Vita Garza Flores, 76, traveled from Northern California to see the eclipse in the city where she was born. She brought her daughter and brother. Neighbors back home questioned the wisdom in traveling so close to the border.
“People asked me, ‘Are you sure? Is it safe?’” Garza Flores recalled, bemused more than bothered. “I told them, I don’t care, I just want to be there.”
In the lead-up to the eclipse, curious tourists swung by the city’s downtown and riverfront to get a firsthand look at the state troopers patrolling the border. A store selling Western-style outfits and cowboy hats posted an advertisement for eclipse glasses in the window. A local newspaper sold commemorative T-shirts to mark the occasion.
“I hope this will put us on the map with people for something other than the border,” said Joshua Peralta, an Eagle Pass resident who watched the eclipse with his wife and their two young boys.
The park where the event was supposed to take place would have been a natural gathering place for this bicultural community to watch the eclipse. Shelby Park has historically hosted Tejano music festivals and carnivals within view of its Mexican neighbors across the river. Since January, no one has been allowed to enter the compound without the Texas Military Department’s permission.
State forces took control of the crucial crossing spot just after the number of migrants apprehended at the border plummeted. Despite the lower numbers, Abbott has continued to build up his forces at the park and is moving forward with plans to construct an operating base on the riverbank. The state accuses the Biden administration of failing to enforce immigration laws and is sparring with the federal government in court.
When Garza Flores thinks about what is happening in Eagle Pass, she is saddened.
“I try to put myself in those parents’ minds,” she said, referring to migrants with children. “I empathize because that could be us.”
As the moon began to obscure a quadrant of the sun her expression changed. The clouds broke and the sun shined. She grabbed her eclipse glasses.
In that moment, one word occupied her mind: “Wow!”
High school senior Alejandro Camarillo delayed his first day of work at a local fast-food restaurant to join his friends at the football field. They laid out on artificial turf at the 50-yard line and traded jokes while waiting for totality. Nothing really happens in his hometown of nearly 30,000, he said laughing, “except for Donald Trump and Elon Musk visiting the border.”

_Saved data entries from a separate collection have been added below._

DFT results

Calculations on the reaction Si-CH3 + CH3OH → Si-OCH3 + CH4 of one molecule with one Si-CH3 bond in a-SiCN:H with 39 at.% H (modeled as Si₃₆N₂₂C₂₈H₅₄) (at one 1.86 Å Si–C bond selected for a low-energy product, attacked Si coordinated by 1 H, 2 N and 1 C, leaving C by 3 H and 1 Si at 105°, 107° and 120° to that bond) with transition-state theory on r2SCAN+rVV10 (remark: not checked against measurements; the glass is a bond-switching model; no tunnelling or back reaction) yield a log10 prefactor (s⁻¹, incl. ZPE term, 25 °C) of 14.2, a log10 of the first-order rate constant in s⁻¹ at 400 °C for a molecule adjacent to the bond of -5.5, a log10 of the reaction rate per bond in s⁻¹ at 400 °C, in equilibrium with the gas at 1 bar of -11.7, a log10 prefactor (s⁻¹, incl. ZPE term, 400 °C) of 13.1, a log10 of the first-order rate constant in s⁻¹ at 900 °C for a molecule adjacent to the bond of 2.1 and a log10 of the reaction rate per bond in s⁻¹ at 900 °C, in equilibrium with the gas at 1 bar of -4.9.
Calculations on aniline adsorbed on amorphous HfO₂ bearing 6.7 fluorine atoms per square nanometer (1.19 nm² supercell) with HSE06-D3(BJ)//r2SCAN+rVV10 (remark: not checked against measurements; includes a rearrangement of the surface; one patch of a glass that a learned potential made; the slab has a lower form) yield an adsorption energy for molecular (undissociated) adsorption, negative if favourable of -1.63 eV.
With r2SCAN+rVV10, we obtain for the reaction GaCl3(g) → GaCl2* + Cl* (dissociative adsorption) at two neighbouring rebonded atoms at a step's foot (bare Si and bare Si) on Si(001)-(2×1) with SB steps having rebonded edges and H passivation away from the reaction site (4.73 nm² surface cell) (remark: not checked against measurements) an E_rxn (product vs. separated reactants) of -3.08 eV.
With rev-vdW-DF2, we obtain for PH adsorbed on Si-terminated hexagonal MoSi2(10-11) a Bader charge on the adsorbate (net) of -0.62 e, a ΔΦ (after minus before adsorption) at one adsorbate per 1.07 nm² of -0.20 eV and an ω_max of the adsorbate (harmonic) of 2228 cm-1.
Calculations on an In atom (bonded to 6 O; 3.71 Å from the defect) at an O vacancy holding one H (charge +1; as H on metal; the missing O was bonded to 1 In, 1 Ga and 2 Zn; nearest metals Ga at 2.0 Å, Zn at 2.2 Å, Zn at 2.4 Å, In at 3.0 Å and Ga at 3.1 Å) in amorphous InGaZnO4 with LAK on r2SCAN geometries (remark: such values missed their lab check, which had only other elements; a learned potential made the glass) yield a ¹¹⁵In quadrupolar coupling constant C_Q of -152 MHz.
With LAK, we obtain for Ni₂ScAl (space group Fm3̄m, no. 225) (remark: not checked against measurements) a G/A (ballistic) across (001) of 0.692 ×10¹⁵ S/m², a G/A (ballistic) across (110) of 0.829 ×10¹⁵ S/m², a G/A (ballistic) across (111) of 0.916 ×10¹⁵ S/m² and a direction-averaged specific Sharvin conductance of 0.828 ×10¹⁵ S/m².
Calculations on the gas-phase dissociation MgH(OiPr)⁻ → Mg(OiPr) + H⁻ with ωB97M-V//ωB97X-D3(BJ) (remark: not checked against measurements) yield a dissociation energy at 0 K of 2.43 eV.
Calculations on the gas-phase dissociative electron attachment e⁻ + IF5 → IF4 + F⁻ with B2GP-PLYP-D3(BJ)//ωB97X-D3(BJ) (remark: not checked against measurements) yield a 0 K thermochemical limit for the reaction of 0.32 eV.
Calculations on the reaction chain-C6* → CCCC* + C2* on Ir(111) (chain-C6: a chain of bare carbon atoms) with r2SCAN+rVV10//rev-vdW-DF2 (remark: the same calculation in rev-vdW-DF2 missed its lab check) yield a transition-state energy relative to the adsorbed reactant of 1.98 eV.
Calculations on the reaction WOI2* → WI2* + O* on W(110) with rev-vdW-DF2 (remark: this method puts whole depositions too far uphill; a bond is so stretched that an adsorbate may be little more than its pieces) yield a reaction energy at infinite separation of the adsorbed species of -0.65 eV.
Calculations on the sublimation 1/3 Al3(NMe2)3H6(s) → AlC2H8N(g) (molecular crystal in the P21/c structure, primitive cell of 4 formula units) with r2SCAN+rVV10//rev-vdW-DF2 (remark: the same calculation in rev-vdW-DF2 missed its lab check on differences between like compounds) yield a ΔE_sub (static, no vibrations) of 167.6 kJ mol⁻¹ and a molar enthalpy of sublimation at T = 298 K of 160.8 kJ mol⁻¹.
With r2SCAN, we obtain for Lu-substituted wurtzite GaN (8.33% cation-site substitution) ((0001) thin film under +1% biaxial strain, one quasirandom Ga₄₄Lu₄N₄₈ supercell) (remark: not checked against measurements) a k_t^2 of 3.9 %.
With PBEsol, we obtain for Sc-substituted wurtzite GaN (50% cation-site substitution) ((0001) film, -3% epitaxial strain, one Ga₂₄Sc₂₄N₄₈ SQS supercell, single-domain state) (remark: not checked against measurements) an elastic modulus C11 of 268 GPa, an elastic modulus C12 of 154 GPa, an elastic modulus C13 of 133 GPa, an elastic modulus C33 of 223 GPa and an elastic modulus C44 of 57 GPa.
With rev-vdW-DF2, we obtain for CH₃NHC(ads) → CH₃NC(ads) + H(ads) on the Ni(111) surface a N-H separation at the saddle point for the dissociating bond of 1.43 Å, a ν_imag of the transition state (magnitude, slab frozen) of 1390 cm-1, a net Bader charge of the adsorbate at the transition state of -0.35 e and a ΔZPE‡ (forward) of -0.20 eV.
Calculations on Hf(NEtMe)4 adsorbed on bare InP(110) (not dissociated, surface concentration 0.68E14 cm-2) with RPBE-D3//r2SCAN+rVV10 (remark: the same calculation in r2SCAN+rVV10 missed its lab check) yield an energy of adsorption, negative when adsorption is favorable of -1.52 eV.
Calculations on a C atom (in C2H5Zn; bonded to 3 H and C) of reacted ZnEt2 (split into C2H5Zn (on Co and Si) and C2H5 (on Si)) on bare CoSi2(111), ending in a Si-Co-Si trilayer (coverage 0.91 per nm²) with PBEsol ΔSCF on r2SCAN+rVV10 geometries (remark: its lab check passed, but had no case like this; other products may be lower) yield a C 1s core-level binding energy relative to E_F (calibrated against one experimental peak) of 283.82 eV.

The eclipse was a chance for Eagle Pass to show a different side that he said doesn’t make the headlines: “I hope people know it’s a nice place.”
Camarillo was one of dozens of Eagle Pass public school students exploring booths at a local activity center set up by scientists and graduate students from local colleges, NASA and the solar observatory. Organizers handed out coloring pages and crayons, distributed space-themed comic books and let children look through special telescopes and pinhole contraptions to peer at the heavens.
As the moon aligned with the sun, the center’s jumbotron blared, instructing the hundreds of families in attendance to put on their glasses. The crowd cheered as the clouds split open for a nearly unobstructed view.
“Was it worth it, kids?” Roberto Hinojosa asked his three children, who’d traveled with him from a Texas city 400 miles away to witness the eclipse. They were too engrossed in the celestial show to answer.
The day gradually turned dark as the total eclipse arrived in Eagle Pass. The glasses came off. De Hoyos hopped up from her chair, clapping and exclaiming: “Beautiful. Beautiful.”
“Es algo maravilloso,” she said in Spanish. “It’s marvelous.”
For a few moments the people of Eagle Pass were mesmerized and in unison — something de Hoyos said she hopes will happen when the sun and moon aren’t aligned, too.